One criticism of this list that that it tends to be used to categorize the usuability problems that experts find but don’t actually prompt finding usability problems.

Heuristic lists for games:

  • Nielsen’s set, as applied by Sauli Laitinen
  • Melissa Federoff’s set of usability heuristics for games.
  • Heuristic Evaluation for Playability (HEP) – game play, game story, mechanics, usability.
  • Nokia’s Heuristics – game usability, mobility, game play.
  • Shaffer’s set – general, graphical user interface, game play.

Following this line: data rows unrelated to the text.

DFT results

A neutral La vacancy (12-fold site) in La3Si2N3O4 [I-4m2] (60-atom cell) was studied in r2SCAN meta-GGA (remark: doubtful), where its cell spin magnetic moment equals 0.327 Bohr magnetons and its largest on-site spin moment equals 0.054 Bohr magnetons. Within PBE0, substitutional Cd on the Ga site in beta-GaS [P6$_3$/mmc, No. 194] (1 out of 16) (remark: doubtful) is found to have a cell spin magnetic moment of 1 Bohr magnetons. Substitutional Sb on the Se site in orthorhombic Cd2 Mg1 S1 Se2 [Imm2, No. 44] (1 out of 10) was studied in DFT (PBEsol), where its cell spin magnetic moment equals 0.999 Bohr magnetons and its largest on-site spin moment equals 0.256 Bohr magnetons. Substitutional Te on the Br site (4-fold site) in tetragonal Br3 Cs1 Li2 [P$\bar{4}$m2, No. 115] (1 out of 24) was studied in r2SCAN+rVV10, where its cell spin magnetic moment equals 1 Bohr magnetons and its largest on-site spin moment equals 0.494 Bohr magnetons. Within N12, a neutral O monovacancy (site 3 of 3) in monoclinic Ni2 O7 P2 [C2/m, No. 12] (33-atom simulation cell) (remark: not the ground state) is found to have a cell spin magnetic moment of 12 Bohr magnetons and a largest on-site spin moment of 1.595 Bohr magnetons. Within DFT-LDA, Co substituting for Hg in zinc-blende HgSe [F-43m] (1 in 27) (remark: doubtful: the moment doesn't fit the electron count, so bands are partly filled on this k-mesh) is found to have a cell spin magnetic moment of 2.831 Bohr magnetons and a largest on-site spin moment of 2.208 Bohr magnetons. Substitutional Te on the Cl site in tetragonal Ca1 Cl2 Cs2 I2 [I4/mmm, No. 139] (1 out of 10) was studied in DFT (PBEsol), where its cell spin magnetic moment equals 1 Bohr magnetons and its largest on-site spin moment equals 0.504 Bohr magnetons. Within DFT (PBEsol), a neutral Co vacancy in WMoIr3Co3 [P-6m2] (24-atom cell) (remark: doubtful) is found to have a cell spin magnetic moment of 3.001 Bohr magnetons. Substitutional In on the Zn site (site 2 of 4) in monoclinic Mg2 S5 Se1 Zn4 [Cm, No. 8] (1 out of 12) was studied in M06-SX (remark: doubtful), where its cell spin magnetic moment equals 1 Bohr magnetons. Substitutional Cl on the O site (site 3 of 5) in orthorhombic O6 Pb2 Sc1 Ta1 [Pmm2, No. 25] (x_Cl = 16.7%) was studied in rSCAN, where its cell spin magnetic moment equals 0.907 Bohr magnetons and its largest on-site spin moment equals 0.111 Bohr magnetons. A neutral La monovacancy in rhombohedral F2 I1 La1 [R$\bar{3}$m, No. 166] (32-atom simulation cell) was studied in r2SCAN meta-GGA, where its cell spin magnetic moment equals 1 Bohr magnetons and its largest on-site spin moment equals 0.220 Bohr magnetons. Substitutional B on the Si site in trigonal C2 Si1 Ti1 [P3m1, No. 156] (1 out of 9) was studied in r2SCANh (remark: doubtful), where its cell spin magnetic moment equals 0.000 Bohr magnetons and its largest on-site spin moment equals 0.000 Bohr magnetons. A neutral Sr antisite on the Bi site in trigonal Bi2 O6 Sr1 [P$\bar{3}$1m, No. 162] (27-atom simulation cell) was studied in r2SCAN meta-GGA, where its cell spin magnetic moment equals 2.999 Bohr magnetons and its largest on-site spin moment equals 0.386 Bohr magnetons. A neutral Sc monovacancy (site 1 of 2) in tetragonal In3 N6 Sc2 Y1 [P4mm, No. 99] (48-atom simulation cell) was studied in DFT-LDA, where its cell spin magnetic moment equals 1.077 Bohr magnetons and its largest on-site spin moment equals 0.344 Bohr magnetons. A neutral Al monovacancy (site 1 of 4) in monoclinic ordered In$_{0.375}$Ga$_{0.125}$Al$_{0.5}$As [Pm, No. 6] (32-atom simulation cell) was studied in DD-r2SCANH (remark: doubtful), where its cell spin magnetic moment equals 0.500 Bohr magnetons and its largest on-site spin moment equals 0.405 Bohr magnetons. Within HSE06 hybrid DFT, a neutral native F interstitial in orthorhombic F4 Li1 V1 [Cmmm, No. 65] (24-atom simulation cell) is found to have a cell spin magnetic moment of 7 Bohr magnetons and a largest on-site spin moment of 1.804 Bohr magnetons. Within DFT-LDA, a neutral Sn monovacancy in cubic Br6 Cs2 Hg1 Sn1 [Fm$\bar{3}$m, No. 225] (40-atom simulation cell) (remark: doubtful) is found to have a cell spin magnetic moment of 0.000 Bohr magnetons. Within r2SCAN meta-GGA, Ni substituting for Au in SrAu4Sn [F-43m] (1 in 16) is found to have a cell spin magnetic moment of 1 Bohr magnetons and a largest on-site spin moment of 0.734 Bohr magnetons. Pb substituting for Bi in NaBiZr2O6 [R3] (1 in 4) was studied in DFT-LDA, where its cell spin magnetic moment equals 0.999 Bohr magnetons and its largest on-site spin moment equals 0.216 Bohr magnetons. A neutral native Ca interstitial in rhombohedral Ca1 P1 S3 [R$\bar{3}$, No. 148] (40-atom simulation cell) was studied in RS-DDH (remark: doubtful), where its cell spin magnetic moment equals 2 Bohr magnetons. Substitutional S on the N site in rhombohedral Cl11 N3 P4 [R3, No. 146] (1 out of 6) was studied in BEEF-vdW, where its cell spin magnetic moment equals 1 Bohr magnetons and its largest on-site spin moment equals 0.242 Bohr magnetons. Substitutional Pt on the Si site in beta-Mg$_2$SiO$_4$ (1 out of 8) was studied in r2SCAN meta-GGA, where its cell spin magnetic moment equals 2 Bohr magnetons and its largest on-site spin moment equals 0.816 Bohr magnetons. Within r2SCAN meta-GGA, substitutional Na on the Ca site in a sheet of At1 Ca1 F1 (1 out of 8) (remark: doubtful: the moment doesn't fit the electron count, so bands are partly filled on this k-mesh) is found to have a cell spin magnetic moment of 0.635 Bohr magnetons and a largest on-site spin moment of 0.111 Bohr magnetons. A neutral La monovacancy in rhombohedral Ir1 La6 O12 [R$\bar{3}$, No. 148] (38-atom simulation cell) was studied in DFT (PBEsol), where its cell spin magnetic moment equals 3 Bohr magnetons and its largest on-site spin moment equals 0.718 Bohr magnetons.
{"compound": "P21/c-phase HfO₂ with 75% Zr on cation sites, the dopants filling adjacent cation planes in turn, with the plane normal along the polar phase's b axis", "system": "Zr₂₄Hf₈O₆₄ cell at its equilibrium lattice parameters", "method": "DFT (PBEsol)", "shortest edge length of the pseudo-cubic unit cell [Å]": 5.120, "median of the three pseudocubic lattice parameters [Å]": 5.202, "max(apc, bpc, cpc) [Å]": 5.289}
{"compound": "Hf₀.₂₅Zr₀.₇₅O₂ in the monoclinic P21/c structure with 4.69% O-site vacancies, uncompensated", "system": "zero stress, one Zr₂₄Hf₈O₆₁ special quasirandom structure (SQS)", "method": "DFT (LDA)", "remark": "not checked against measurements", "shortest edge length of the pseudo-cubic unit cell [Å]": 5.065, "median of the three pseudocubic lattice parameters [Å]": 5.177, "max(apc, bpc, cpc) [Å]": 5.202}
{"compound": "ZrO₂:Be (3.12 cat%) in the monoclinic P21/c phase with compensating V_O on 1.56% of sites", "system": "in-plane cell vectors of the polar phase's (111) plane scaled by 0% biaxial strain, own orientation of lowest energy, one special quasi-random Zr₃₁BeO₆₃ cell", "method": "DFT (PBEsol)", "remark": "not checked against measurements; the monoclinic phase is strongly distorted", "shortest edge length of the pseudo-cubic unit cell [Å]": 5.099, "median of the three pseudocubic lattice parameters [Å]": 5.173, "max(apc, bpc, cpc) [Å]": 5.365}
{"compound": "HfO₂:Ba (3.12 cat%) in the monoclinic P21/c phase with compensating V_O on 1.56% of sites", "system": "in-plane cell vectors of the polar phase's (001) plane scaled by +2% biaxial strain, own orientation of lowest energy, one special quasi-random Hf₃₁BaO₆₃ cell", "method": "DFT (LDA)", "remark": "not checked against measurements", "shortest edge length of the pseudo-cubic unit cell [Å]": 5.078, "median of the three pseudocubic lattice parameters [Å]": 5.085, "max(apc, bpc, cpc) [Å]": 5.306}
{"compound": "t-ZrO₂ (space group P42/nmc) co-doped with 3.12% Al and 3.12% Gd on cation sites plus 1.56% compensating V_O per O site", "system": "zero stress, one Zr₃₀AlGdO₆₃ special quasirandom structure (SQS)", "method": "DFT (PBEsol)", "remark": "not checked against measurements", "shortest edge length of the pseudo-cubic unit cell [Å]": 5.073, "median of the three pseudocubic lattice parameters [Å]": 5.075, "max(apc, bpc, cpc) [Å]": 5.172}
{"compound": "antipolar Pbca-HfO₂ with 9.38% of the host cations replaced by titanium", "system": "zero stress, one Hf₂₉Ti₃O₆₄ special quasirandom structure (SQS)", "method": "DFT (PBEsol)", "remark": "not checked against measurements", "shortest edge length of the pseudo-cubic unit cell [Å]": 4.962, "median of the three pseudocubic lattice parameters [Å]": 5.024, "max(apc, bpc, cpc) [Å]": 5.195}
{"compound": "Pbcn-phase HfO₂ with Sc and Nb substituting 12.5% and 12.5% of the cations, respectively", "system": "zero stress, one Hf₂₄Sc₄Nb₄O₆₄ special quasirandom structure (SQS)", "method": "DFT (PBEsol)", "remark": "not checked against measurements", "shortest edge length of the pseudo-cubic unit cell [Å]": 4.875, "median of the three pseudocubic lattice parameters [Å]": 5.180, "max(apc, bpc, cpc) [Å]": 5.707}
{"compound": "antipolar Pbca phase of ZrO₂ with In and Ta substituted on 6.25% and 6.25% of the cation sites, respectively", "system": "zero stress, one Zr₂₈In₂Ta₂O₆₄ special quasirandom structure (SQS)", "method": "DFT (PBEsol)", "remark": "not checked against measurements", "shortest edge length of the pseudo-cubic unit cell [Å]": 5.017, "median of the three pseudocubic lattice parameters [Å]": 5.069, "max(apc, bpc, cpc) [Å]": 5.242}
{"compound": "antipolar orthorhombic Hf₀.₅Zr₀.₅O₂ (space group Pbca) with substitutional germanium at 6.25% of cation sites and charge-uncompensated vacancies at 3.12% of O sites", "system": "zero stress, one Hf₁₅Zr₁₅Ge₂O₆₂ special quasirandom structure (SQS)", "method": "DFT (r2SCAN)", "remark": "not checked against measurements", "shortest edge length of the pseudo-cubic unit cell [Å]": 5.017, "median of the three pseudocubic lattice parameters [Å]": 5.103, "max(apc, bpc, cpc) [Å]": 5.265}
{"compound": "ZrO₂ in the tetragonal P42/nmc structure with Ca replacing 3.12% of the cations, charge-balanced by vacancies on 1.56% of the O sites", "system": "in-plane cell vectors of the polar phase's (111) plane scaled by -2% biaxial strain, own orientation of lowest energy, one special quasi-random Zr₃₁CaO₆₃ cell", "method": "DFT (PBEsol)", "remark": "not checked against measurements", "shortest edge length of the pseudo-cubic unit cell [Å]": 5.067, "median of the three pseudocubic lattice parameters [Å]": 5.067, "max(apc, bpc, cpc) [Å]": 5.173}
{"compound": "non-polar orthorhombic (Pbcn) HfO2 with uncompensated vacancies on 3.12% of the O sites", "system": "Hf₃₂O₆₂ cell at its equilibrium lattice parameters", "method": "r2SCAN+rVV10", "remark": "not checked against measurements", "shortest edge length of the pseudo-cubic unit cell [Å]": 4.917, "median of the three pseudocubic lattice parameters [Å]": 5.183, "max(apc, bpc, cpc) [Å]": 5.673}
{"compound": "monoclinic (P21/c) ZrO2", "system": "clamped to the polar phase's (011) plane at 0% biaxial strain, in its own lowest orientation", "method": "DFT (LDA)", "remark": "not checked against measurements", "shortest edge length of the pseudo-cubic unit cell [Å]": 5.075, "median of the three pseudocubic lattice parameters [Å]": 5.213, "max(apc, bpc, cpc) [Å]": 5.356}
{"compound": "tantalum- and nitrogen-doped tetragonal ZrO₂ (space group P42/nmc) with Ta on 6.25% of the cation sites and N on 3.12% of the anion sites", "system": "zero stress, one Zr₃₀Ta₂O₆₂N₂ special quasirandom structure (SQS)", "method": "DFT (PBEsol)", "remark": "not checked against measurements", "shortest edge length of the pseudo-cubic unit cell [Å]": 5.067, "median of the three pseudocubic lattice parameters [Å]": 5.069, "max(apc, bpc, cpc) [Å]": 5.187}
{"compound": "tetragonal polymorph of ZrO₂ (P42/nmc) with 12.5% of its cation sites taken by Lu and 12.5% by Ta", "system": "zero stress, one Zr₂₄Lu₄Ta₄O₆₄ special quasirandom structure (SQS)", "method": "DFT (PBEsol)", "remark": "not checked against measurements", "shortest edge length of the pseudo-cubic unit cell [Å]": 5.082, "median of the three pseudocubic lattice parameters [Å]": 5.098, "max(apc, bpc, cpc) [Å]": 5.170}
{"compound": "t-ZrO₂ (space group P42/nmc) co-doped with 12.5% Gd and 6.25% Ce on cation sites plus 3.12% compensating V_O per O site", "system": "zero stress, one Zr₂₆Gd₄Ce₂O₆₂ special quasirandom structure (SQS)", "method": "hybrid DFT (HSE06)", "remark": "not checked against measurements; the tetragonal cell is distorted, and is tetragonal only on average", "shortest edge length of the pseudo-cubic unit cell [Å]": 5.160, "median of the three pseudocubic lattice parameters [Å]": 5.165, "max(apc, bpc, cpc) [Å]": 5.220}
{"compound": "antipolar Pbca phase of ZrO₂ with Y and Nb substituted on 6.25% and 6.25% of the cation sites, respectively", "system": "in-plane cell vectors of the polar phase's (001) plane scaled by -2% biaxial strain, own orientation of lowest energy, one special quasi-random Zr₂₈Y₂Nb₂O₆₄ cell", "method": "DFT (r2SCAN)", "remark": "not checked against measurements", "shortest edge length of the pseudo-cubic unit cell [Å]": 4.979, "median of the three pseudocubic lattice parameters [Å]": 5.187, "max(apc, bpc, cpc) [Å]": 5.277}
{"compound": "polar orthorhombic (Pca21) Hf₀.₅Zr₀.₅O₂ with Ca on 3.12% of the cation sites and compensating vacancies on 1.56% of the O sites", "system": "in-plane cell vectors of the polar phase's (111) plane scaled by +2% biaxial strain, own orientation of lowest energy, one special quasi-random Zr₁₆Hf₁₅CaO₆₃ cell", "method": "r2SCAN+rVV10", "remark": "not checked against measurements", "shortest edge length of the pseudo-cubic unit cell [Å]": 5.089, "median of the three pseudocubic lattice parameters [Å]": 5.114, "max(apc, bpc, cpc) [Å]": 5.296}
{"compound": "tetragonal (P42/nmc) ZrO2 with Sc on 12.5% of the cation sites and Ta on 12.5% of the cation sites", "system": "stress-free, one quasi-random Zr24Sc4Ta4O64 cell", "method": "DFT (LDA)", "remark": "not checked against measurements", "shortest edge length of the pseudo-cubic unit cell [Å]": 5.010, "median of the three pseudocubic lattice parameters [Å]": 5.021, "max(apc, bpc, cpc) [Å]": 5.098}
{"compound": "polar orthorhombic (Pca21) HfO₂ with Al on 6.25% of the cation sites and compensating vacancies on 1.56% of the O sites", "system": "in-plane cell vectors of the polar phase's (111) plane scaled by +1% biaxial strain, own orientation of lowest energy, one special quasi-random Hf₃₀Al₂O₆₃ cell", "method": "DFT (r2SCAN)", "remark": "not checked against measurements", "shortest edge length of the pseudo-cubic unit cell [Å]": 5.021, "median of the three pseudocubic lattice parameters [Å]": 5.055, "max(apc, bpc, cpc) [Å]": 5.274}
{"compound": "monoclinic (P21/c) Hf0.5Zr0.5O2 with La on 6.25% of the cation sites, Ti on 3.12% of the cation sites and compensating vacancies on 1.56% of the O sites", "system": "stress-free, one quasi-random Zr15Hf14La2TiO63 cell", "method": "r2SCAN+rVV10", "remark": "not checked against measurements", "shortest edge length of the pseudo-cubic unit cell [Å]": 5.158, "median of the three pseudocubic lattice parameters [Å]": 5.230, "max(apc, bpc, cpc) [Å]": 5.283}
{"compound": "HfO₂:La (6.25 cat%) in the monoclinic P21/c phase with compensating V_O on 1.56% of sites", "system": "in-plane cell vectors of the polar phase's (001) plane scaled by -1% biaxial strain, own orientation of lowest energy, one special quasi-random Hf₃₀La₂O₆₃ cell", "method": "DFT (PBEsol)", "remark": "not checked against measurements", "shortest edge length of the pseudo-cubic unit cell [Å]": 4.993, "median of the three pseudocubic lattice parameters [Å]": 5.206, "max(apc, bpc, cpc) [Å]": 5.318}
{"compound": "Hf₀.₅Zr₀.₅O₂:Sr (3.12 cat%) in the monoclinic P21/c phase with compensating V_O on 1.56% of sites", "system": "in-plane cell vectors of the polar phase's (111) plane scaled by +1% biaxial strain, own orientation of lowest energy, one special quasi-random Zr₁₆Hf₁₅SrO₆₃ cell", "method": "DFT (r2SCAN)", "remark": "not checked against measurements", "shortest edge length of the pseudo-cubic unit cell [Å]": 4.957, "median of the three pseudocubic lattice parameters [Å]": 5.126, "max(apc, bpc, cpc) [Å]": 5.318}
{"compound": "monoclinic (P21/c) HfO2 with Mg on 6.25% of the cation sites and Ta on 12.5% of the cation sites", "system": "stress-free, one quasi-random Hf26Ta4Mg2O64 cell", "method": "DFT (LDA)", "remark": "not checked against measurements", "shortest edge length of the pseudo-cubic unit cell [Å]": 5.024, "median of the three pseudocubic lattice parameters [Å]": 5.117, "max(apc, bpc, cpc) [Å]": 5.196}
{"compound": "monoclinic HfO₂ of space group P21/c doped with Y (6.25% of cation sites) and Si (3.12% of cation sites), compensated by vacancies on 1.56% of O sites", "system": "zero stress, one Hf₂₉Y₂SiO₆₃ special quasirandom structure (SQS)", "method": "hybrid DFT (HSE06)", "remark": "not checked against measurements", "shortest edge length of the pseudo-cubic unit cell [Å]": 5.151, "median of the three pseudocubic lattice parameters [Å]": 5.172, "max(apc, bpc, cpc) [Å]": 5.334}
{"compound": "Hf₀.₅Zr₀.₅O₂:Gd (12.5 cat%) in the monoclinic P21/c phase with compensating V_O on 3.12% of sites", "system": "in-plane cell vectors of the polar phase's (001) plane scaled by -2% biaxial strain, own orientation of lowest energy, one special quasi-random Hf₁₄Zr₁₄Gd₄O₆₂ cell", "method": "DFT (PBEsol)", "remark": "not checked against measurements", "shortest edge length of the pseudo-cubic unit cell [Å]": 4.979, "median of the three pseudocubic lattice parameters [Å]": 5.152, "max(apc, bpc, cpc) [Å]": 5.404}
{"compound": "tetragonal (P42/nmc) HfO2 with Sm on 12.5% of the cation sites and compensating vacancies on 3.12% of the O sites", "system": "stress-free, one quasi-random Hf28Sm4O62 cell", "method": "r2SCAN+rVV10", "remark": "not checked against measurements; the tetragonal cell is distorted, and is tetragonal only on average; nearer to cubic than to tetragonal", "shortest edge length of the pseudo-cubic unit cell [Å]": 5.115, "median of the three pseudocubic lattice parameters [Å]": 5.134, "max(apc, bpc, cpc) [Å]": 5.134}
{"compound": "HfO₂:Gd (12.5 cat%) in the monoclinic P21/c phase with compensating V_O on 3.12% of sites", "system": "zero stress, one Hf₂₈Gd₄O₆₂ special quasirandom structure (SQS)", "method": "DFT (LDA)", "remark": "not checked against measurements", "shortest edge length of the pseudo-cubic unit cell [Å]": 5.105, "median of the three pseudocubic lattice parameters [Å]": 5.166, "max(apc, bpc, cpc) [Å]": 5.253}
{"compound": "Si-doped m-HfO₂ (P21/c), 9.38 cat% Si", "system": "zero stress, one Hf₂₉Si₃O₆₄ special quasirandom structure (SQS)", "method": "r2SCAN+rVV10", "remark": "not checked against measurements; the monoclinic phase is strongly distorted", "shortest edge length of the pseudo-cubic unit cell [Å]": 5.051, "median of the three pseudocubic lattice parameters [Å]": 5.057, "max(apc, bpc, cpc) [Å]": 5.330}
{"compound": "polar orthorhombic (Pca21) ZrO₂ with Mg on 3.12% of the cation sites and compensating vacancies on 1.56% of the O sites", "system": "in-plane cell vectors of the polar phase's (001) plane scaled by +1% biaxial strain, own orientation of lowest energy, one special quasi-random Zr₃₁MgO₆₃ cell", "method": "r2SCAN+rVV10", "remark": "not checked against measurements", "shortest edge length of the pseudo-cubic unit cell [Å]": 5.035, "median of the three pseudocubic lattice parameters [Å]": 5.109, "max(apc, bpc, cpc) [Å]": 5.314}
{"compound": "antipolar Pbca-Hf₀.₅Zr₀.₅O₂ with 9.38% of the host cations replaced by strontium and 4.69% of the oxygen sites left vacant to compensate", "system": "zero stress, one Zr₁₅Hf₁₄Sr₃O₆₁ special quasirandom structure (SQS)", "method": "DFT (PBEsol)", "remark": "not checked against measurements", "shortest edge length of the pseudo-cubic unit cell [Å]": 5.043, "median of the three pseudocubic lattice parameters [Å]": 5.147, "max(apc, bpc, cpc) [Å]": 5.270}
{"compound": "ZrO₂:Er (6.25 cat%) in the monoclinic P21/c phase with compensating V_O on 1.56% of sites", "system": "in-plane cell vectors of the polar phase's (001) plane scaled by +2% biaxial strain, own orientation of lowest energy, one special quasi-random Zr₃₀Er₂O₆₃ cell", "method": "DFT (PBEsol)", "remark": "not checked against measurements", "shortest edge length of the pseudo-cubic unit cell [Å]": 5.166, "median of the three pseudocubic lattice parameters [Å]": 5.172, "max(apc, bpc, cpc) [Å]": 5.370}
{"compound": "t-HfO₂ (space group P42/nmc) co-doped with 3.12% Y and 3.12% Gd on cation sites plus 1.56% compensating V_O per O site", "system": "zero stress, one Hf₃₀YGdO₆₃ special quasirandom structure (SQS)", "method": "hybrid DFT (HSE06)", "remark": "not checked against measurements; the tetragonal cell is distorted, and is tetragonal only on average", "shortest edge length of the pseudo-cubic unit cell [Å]": 5.083, "median of the three pseudocubic lattice parameters [Å]": 5.104, "max(apc, bpc, cpc) [Å]": 5.183}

With r2SCAN, we obtain for Sc2Mg12N3 in R-3m a maximum phonon frequency ω_max at the Gamma point (no NAC) of 644 cm⁻¹.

First-principles data

When lanthanum (space group #191) is calculated with r2SCAN+rVV10, the volume per atom is 36 A^3/atom. In the lab, La (Fm-3m) shows a volume of 37.30 Å³/atom (diffraction).
When Li2BaAl2O2N2 (space group P4/m) is calculated with r2SCAN meta-GGA, the total magnetic moment per atom is 0.0 Bohr magnetons per atom.
We ran HSE06 hybrid DFT on AgIO4 (space group I41/a) and found that its computed minimum direct energy gap is 2.02 eV and its computed Eg (with SOC) is 1.67 eV. In the lab, AgIO4 (I41/a) shows a band gap of 1.69 eV (direct).
We ran r2SCAN+rVV10 on the Na₄MgGa₂SnO₈ (121) surface (space group #10) and found that its surface formation energy is 1.0 J m⁻².
We ran r2SCAN meta-GGA on AgSe (space group #63) and found that its volume per atom is 25 A^3/atom.
When the W₅TcAs₁₂ (001) surface (space group #2) is calculated with RPBE, the DFT (RPBE) adsorption energy for H* is 0.01 eV, the RPBE adsorption energy of OH is 0.37 eV and the energy of adsorption of H minus that of OH using the Hammer–Hansen–Nørskov revised PBE (RPBE) functional is -0.37 eV.
When a neutral vacancy on the Cu sublattice (V_Cu) in Cu₂₁W₁₁Se₄S₄₀ (space group #5) is calculated with r2SCAN meta-GGA, the total magnetic moment change ΔM upon vacancy formation is 0.00 Bohr magnetons.
We ran r2SCAN+rVV10 on Na₂SeS₄ (space group #14) and found that its computed minimum direct energy gap is 1.58 eV and its computed Eg (with SOC) is 1.54 eV.
When the ZrSn₂ (010) surface (space group #70) is calculated with r2SCAN meta-GGA, the work function φ is 4.4 eV.
When LiTa₄B₅ (space group #63) is calculated with r2SCAN meta-GGA, the total magnetic moment per atom is 0.0 Bohr magnetons per atom.
We ran HSE06 hybrid DFT on BaLaRhTiO₆ (space group #11) and found that its computed bandgap is 2.9 eV.
When tungsten carbide (space group #221) is calculated with r2SCAN meta-GGA, the computed bandgap is 0.0 eV. Experiment gives WC (P-6m2) a band gap of 0 eV (a metal, no gap).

  • Best to test early (less expensive to make changes) and often. Heuristic evaluation can be used in the beginning to screen out as many issues as possible. User testing can then be used to find problems that were missed and to polish.
  • General process: 1) 3-5 evaluators should evaluate independently, using previously agreed-upon heuristics as a checklist. Each problem should have a severity rating and a link to the specific heuristic; 2) evaluators meet and combine lists into a rough master list; 3) prepare a report, organizing problems in order of severity, and offering some recommendations for fixes. Use screenshots to clarify wherever necessary.

Single experts have expertise in either games or usability. Double experts have expertise in both (Nielsen, 1993). According to Shaffer, a novice evaluator will find about 22% of usability problems while a double expert will find about 60%.